> EXERCISE DIRECTIONS
Go through the data below and return each line where the string "harmonic" appears.

> DATA FOR THIS TASK
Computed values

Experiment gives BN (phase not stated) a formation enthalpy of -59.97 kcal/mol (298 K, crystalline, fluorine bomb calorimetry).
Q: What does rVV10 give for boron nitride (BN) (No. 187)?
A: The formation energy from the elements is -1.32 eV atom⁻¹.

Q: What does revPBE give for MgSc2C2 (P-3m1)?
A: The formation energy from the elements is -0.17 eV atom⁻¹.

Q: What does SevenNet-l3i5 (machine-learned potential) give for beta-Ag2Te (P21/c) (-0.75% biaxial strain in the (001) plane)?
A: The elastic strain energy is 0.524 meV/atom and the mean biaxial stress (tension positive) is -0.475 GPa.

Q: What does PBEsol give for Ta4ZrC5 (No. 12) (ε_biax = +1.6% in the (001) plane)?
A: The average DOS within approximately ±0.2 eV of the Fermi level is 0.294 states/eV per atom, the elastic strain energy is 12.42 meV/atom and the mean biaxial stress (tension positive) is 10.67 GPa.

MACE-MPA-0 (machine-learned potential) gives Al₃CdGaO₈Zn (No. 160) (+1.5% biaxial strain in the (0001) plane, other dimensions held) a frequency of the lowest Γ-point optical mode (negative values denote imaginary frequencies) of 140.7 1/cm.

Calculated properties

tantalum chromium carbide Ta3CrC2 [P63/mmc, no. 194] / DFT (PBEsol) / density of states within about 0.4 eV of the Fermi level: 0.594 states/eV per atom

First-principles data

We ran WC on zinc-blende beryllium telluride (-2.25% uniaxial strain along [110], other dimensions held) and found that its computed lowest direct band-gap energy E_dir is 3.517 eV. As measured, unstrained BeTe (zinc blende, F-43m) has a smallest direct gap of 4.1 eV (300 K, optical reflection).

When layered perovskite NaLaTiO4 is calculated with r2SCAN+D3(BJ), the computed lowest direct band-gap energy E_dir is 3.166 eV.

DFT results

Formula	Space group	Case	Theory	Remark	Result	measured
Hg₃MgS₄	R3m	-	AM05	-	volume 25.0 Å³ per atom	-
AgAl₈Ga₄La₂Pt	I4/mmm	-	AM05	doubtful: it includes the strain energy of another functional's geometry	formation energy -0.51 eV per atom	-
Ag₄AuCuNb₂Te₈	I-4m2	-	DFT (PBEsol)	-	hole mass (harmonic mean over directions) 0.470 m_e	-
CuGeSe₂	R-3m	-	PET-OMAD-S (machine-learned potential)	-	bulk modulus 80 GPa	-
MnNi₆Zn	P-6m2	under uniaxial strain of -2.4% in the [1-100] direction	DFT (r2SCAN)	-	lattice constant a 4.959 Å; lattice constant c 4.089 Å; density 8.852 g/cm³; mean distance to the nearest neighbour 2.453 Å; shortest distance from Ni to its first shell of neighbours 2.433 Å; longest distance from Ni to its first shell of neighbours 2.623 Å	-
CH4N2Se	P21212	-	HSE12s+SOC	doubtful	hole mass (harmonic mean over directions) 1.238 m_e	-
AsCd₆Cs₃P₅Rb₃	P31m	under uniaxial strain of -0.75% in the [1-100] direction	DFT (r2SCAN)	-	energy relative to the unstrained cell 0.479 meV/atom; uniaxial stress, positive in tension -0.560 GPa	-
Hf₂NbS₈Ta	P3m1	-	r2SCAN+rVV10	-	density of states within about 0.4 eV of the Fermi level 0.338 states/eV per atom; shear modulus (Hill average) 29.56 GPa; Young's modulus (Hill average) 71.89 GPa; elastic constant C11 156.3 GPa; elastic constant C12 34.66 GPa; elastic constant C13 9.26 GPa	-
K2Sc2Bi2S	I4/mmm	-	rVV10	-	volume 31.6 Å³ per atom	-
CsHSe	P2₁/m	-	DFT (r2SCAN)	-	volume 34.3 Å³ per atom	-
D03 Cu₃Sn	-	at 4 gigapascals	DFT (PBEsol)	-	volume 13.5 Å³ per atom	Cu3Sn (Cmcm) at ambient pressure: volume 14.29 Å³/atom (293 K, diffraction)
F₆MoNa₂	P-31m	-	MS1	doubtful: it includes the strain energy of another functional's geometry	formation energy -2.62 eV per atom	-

> PROBLEM SOLUTION
Ag₄AuCuNb₂Te₈	I-4m2	-	DFT (PBEsol)	-	hole mass (harmonic mean over directions) 0.470 m_e	-
CH4N2Se	P21212	-	HSE12s+SOC	doubtful	hole mass (harmonic mean over directions) 1.238 m_e	-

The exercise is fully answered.